Following the instructions from the Elegant Documentation, Elegant can be instructed to generate a properly themed 404 page by adding the 404 string to the DIRECT_TEMPLATES variable in the pelicanconf.py file. After following those instructions, the next time the website is generated, a 404.html file will be generated in the base directory. This file will have all of the trappings of the Elegant theme, and it will display an error page that includes a box to search for what the reader was looking for.

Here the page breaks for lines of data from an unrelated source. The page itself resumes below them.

DFT results

Formula, Space group, System, Theory, Remark, Result, experiment
VSnSe4, #164, (0001) plane strained biaxially by -3.6%, PBE+D3(BJ), "doubtful: the average over energy may be far from the value at the Fermi level itself, and can even change the other way", density of electronic states g(E) within roughly 0.2 eV on either side of the Fermi level 0.359 states/eV per atom, -
Fe2Co3Cu3, P4mm, -, PBEsol, -, cell volume per atom 11.0 Å^3/atom, -
NaMnVF6, #102, -, r2SCAN, -, magnetic moment 0.78 μB per atom, -
Ga3SbS4, #139, "(001)-plane biaxial strain: -4.5%, cell clamped out of plane", PBE, doubtful, density of electronic states g(E) within roughly 0.2 eV on either side of the Fermi level 0.424 states/eV per atom, -
wurtzite CdTe, P63mc, at 0.5 GPa, PBEsol, -, cell parameter a 4.573 Å; c 7.502 Å; density ρ 5.866 g/cm^3; ⟨d_NN⟩ 2.804 Å; shortest Cd nearest-neighbour distance 2.804 Å; distance from Cd to its farthest first-shell neighbor 2.808 Å, "CdTe (wurtzite, P63mc) at ambient pressure: a = 4.57, c = 7.47 Å (298 K), density = 5.9 g/cm³ (300 K)"
thortveitite (scandium disilicate), #12, -, PBE, -, cell parameter a 6.551 Å; length of lattice vector b 8.578 Å; c 4.733 Å; density ρ 3.306 g/cm^3; ⟨d_NN⟩ 1.723 Å; conventional unit-cell parameter β 102.9 deg, "a = 6.505, b = 8.501, c = 4.68 Å (295 K, powder X-ray diffraction, on the paper's own axes), density = 3.3 g/cm³ (thortveitite)"
SnGe4STe4, #160, (11-20) plane strained biaxially by +1.5%, rev-vdW-DF2, -, cell volume per atom 27.7 Å^3/atom, -
InPb4Te5, #139, -3% uniaxial strain parallel to [100], PBEsol, "doubtful: the k-mesh, or the interpolation on it, may be too coarse", density of electronic states g(E) within roughly 0.2 eV on either side of the Fermi level 0.166 states/eV per atom, -
NbVWO8, #8, -, r2SCAN, -, electron effective mass m* 0.82 mₑ, -
Tm2NiAl6Si4, R-3m, -, PBE, -, cell volume per atom 18.7 Å^3/atom, -
Co2Pt2PdNi, C2/m, -0.5% biaxial strain in the (001) plane, PBE, -, cell parameter a 8.242 Å; length of lattice vector b 3.795 Å; c 5.319 Å; density ρ 14.00 g/cm^3; ⟨d_NN⟩ 2.625 Å; shortest Pt nearest-neighbour distance 2.630 Å, -
TiWNi3Al3, #160, -, PBEsol, -, density of electronic states g(E) within roughly 0.2 eV on either side of the Fermi level 0.469 states/eV per atom, -
Li2TaNbO6, C2, -1% uniaxial strain along [001], PBE, -, electron effective mass m* 1.65 mₑ, -
In4Se3S, #156, "P3m1 configuration, 0% heteroatomic pairs", optB88-vdW, -, ΔE_f -0.58 eV per atom, -
MgCdZnSe3, P3m1, -, PBEsol, doubtful, density of electronic states g(E) within roughly 0.2 eV on either side of the Fermi level 0.071 states/eV per atom, -
BeSeO4 (beryllium selenate), #82, -, r2SCAN, -, density ρ 3.270 g/cm^3; ⟨d_NN⟩ 1.628 Å; cell parameter a 4.660 Å; c 7.108 Å; average distance from the Se site to its 4 nearest neighbors 1.641 Å, -
SrAl2TiO6, #123, -, SevenNet-l3i5 (machine-learned potential), without LO-TO splitting, maximum zone-center phonon frequency (no LO-TO splitting) 984 cm^-1, -
ZrCl3 (zirconium trichloride), #193, -, LDA, -, calculated bandgap energy 0.00 eV, -
TaNbS5, Pmn21, -, MACE-MPA-0+D3(BJ) (machine-learned potential), doubtful: it relaxed to a cell whose proportions differ from the given one's by over 8%, cell volume per atom 28.2 Å^3/atom, -
Sr2HfZrO6, Fm-3m, at 5 GPa, PBEsol, -, cell volume per atom 13.6 Å^3/atom, -
FeNiB, Fmmm, -1.5% uniaxial strain along [001], PBEsol, -, "density of electronic states g(E) within roughly 0.2 eV on either side of the Fermi level 0.854 states/eV per atom; spin polarization around the Fermi energy -11.96 %; largest single-site spin moment (m_max) 1.580 Bohr magnetons; E(ε) − E(0) 1.902 meV/atom; σ (uniaxial, tension positive) -4.757 GPa", -
SiGe, #119, -, r²SCAN+rVV10, -, cell volume per atom 16.9 Å^3/atom, -
Sn2Ge2SeTe3, Pm, "-2.25% uniaxial strain along [100], other dimensions held", rev-vdW-DF2, -, ⟨d_NN⟩ 2.754 Å; shortest Se nearest-neighbour distance 2.532 Å; distance from Se to its farthest first-shell neighbor 2.836 Å, -
ZrTiSi2, #31, -, r2SCAN, -, density of electronic states g(E) within roughly 0.2 eV on either side of the Fermi level 0.272 states/eV per atom, -
Co2PtPd, #47, (001) plane strained biaxially by +0.75%, PBEsol, -, magnetic moment 1.10 μB per atom, -
CoNiAl2, #10, (010) plane strained biaxially by +1.5%, PBE, -, magnetic moment 0.22 μB per atom, -
PtPdNi2Si4, #6, (010) plane strained biaxially by -1.2%, PET-OMat-S (machine-learned potential), -, E(ε) − E(0) 1.924 meV/atom; direction-averaged in-plane stress σ_ip (positive for tension) -1.848 GPa, -
Si4GeC3, #215, (110) plane strained biaxially by -3%, PBE, -, cell volume per atom 12.4 Å^3/atom, -
CdZn2O3, #44, (001) plane strained biaxially by +1.5%, PBEsol, without LO-TO splitting, maximum zone-center phonon frequency (no LO-TO splitting) 522 cm^-1, -
Sn2CGe, #160, -, SevenNet-l3i5 (machine-learned potential), -, cell volume per atom 20.5 Å^3/atom, -
BaSrRu2O6, #123, (001) plane strained biaxially by -4.5%, PBE, -, cell parameter a 3.830 Å; c 8.468 Å; density ρ 6.992 g/cm^3; ⟨d_NN⟩ 2.114 Å; shortest Sr nearest-neighbour distance 2.708 Å; distance from Sr to its farthest first-shell neighbor 2.804 Å, -
VSnS4, #65, at a pressure of 0.5 GPa, MS2, -, magnetic moment 0.18 μB per atom, -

cubic PbVO3 in Pm-3m, no spin; r2SCAN (remark: doubtful: it includes the strain energy of another functional's geometry); total energy referenced to the ferromagnetically initialised calculation 122.2 meV per V atom
Mg2VO4 in Fd-3m, spins alternating (001) planes; LAK (remark: doubtful: it includes the strain energy of another functional's geometry); total energy referenced to the ferromagnetically initialised calculation 34.83 meV per V atom
VAlO₃ in R3c, No. 161, non-spin-polarized; r2SCAN (remark: doubtful: it includes the strain energy of another functional's geometry); total energy referenced to the ferromagnetically initialised calculation 1179 meV per V atom
WVSe₄ in P2₁/c, No. 14, non-spin-polarized; r²SCAN+rVV10 (remark: doubtful: it includes the strain energy of another functional's geometry); total energy referenced to the ferromagnetically initialised calculation 340.1 meV per V atom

YScGe2 [Pmc2_1], (010) slab, 16.7 Å film
functional: HSE12
theoretical bandgap energy: 0.00 eV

The website hosting service that is being used will dictate if there are any extra steps needed to enable the custom 404 page. For GitHub Pages, as long as the file is named 404.html and is in the root directory that is being hosted, GitHub will automatically pick it up and use it as the 404 error page. Note that it seems like the file must exist on the master branch of the GitHub Pages directory in order for that action to take effect.

Using Other Themes

If you are using a theme other than Elegant, you can replicate some of the behavior that Elegant provides out of the box. In particular, you can define a page called markdown.md somewhere in your contents, and add the following text to it:

---
Title: My Custom Page
permalink: /404.html
---

This is my custom error page.

The key to this being used as an error page is the permalink: /404.html part of the markdown header. This informs Pelican to always publish the page with output file of /404.html, placing it in the root directory where it will be picked up properly by many site publishers, such as GitHub Pages.

What Was Accomplished

In this article, I provided some quick information on how to set up a custom 404 page using Elegant, and noted how it will be picked up by GitHub Pages. I also provided some basic information on how to set up a custom page for themes other then Elegant. By using this approach, I was able to have a custom error page that had the theme of my website, allowing the reader to recover in case of a bad URL.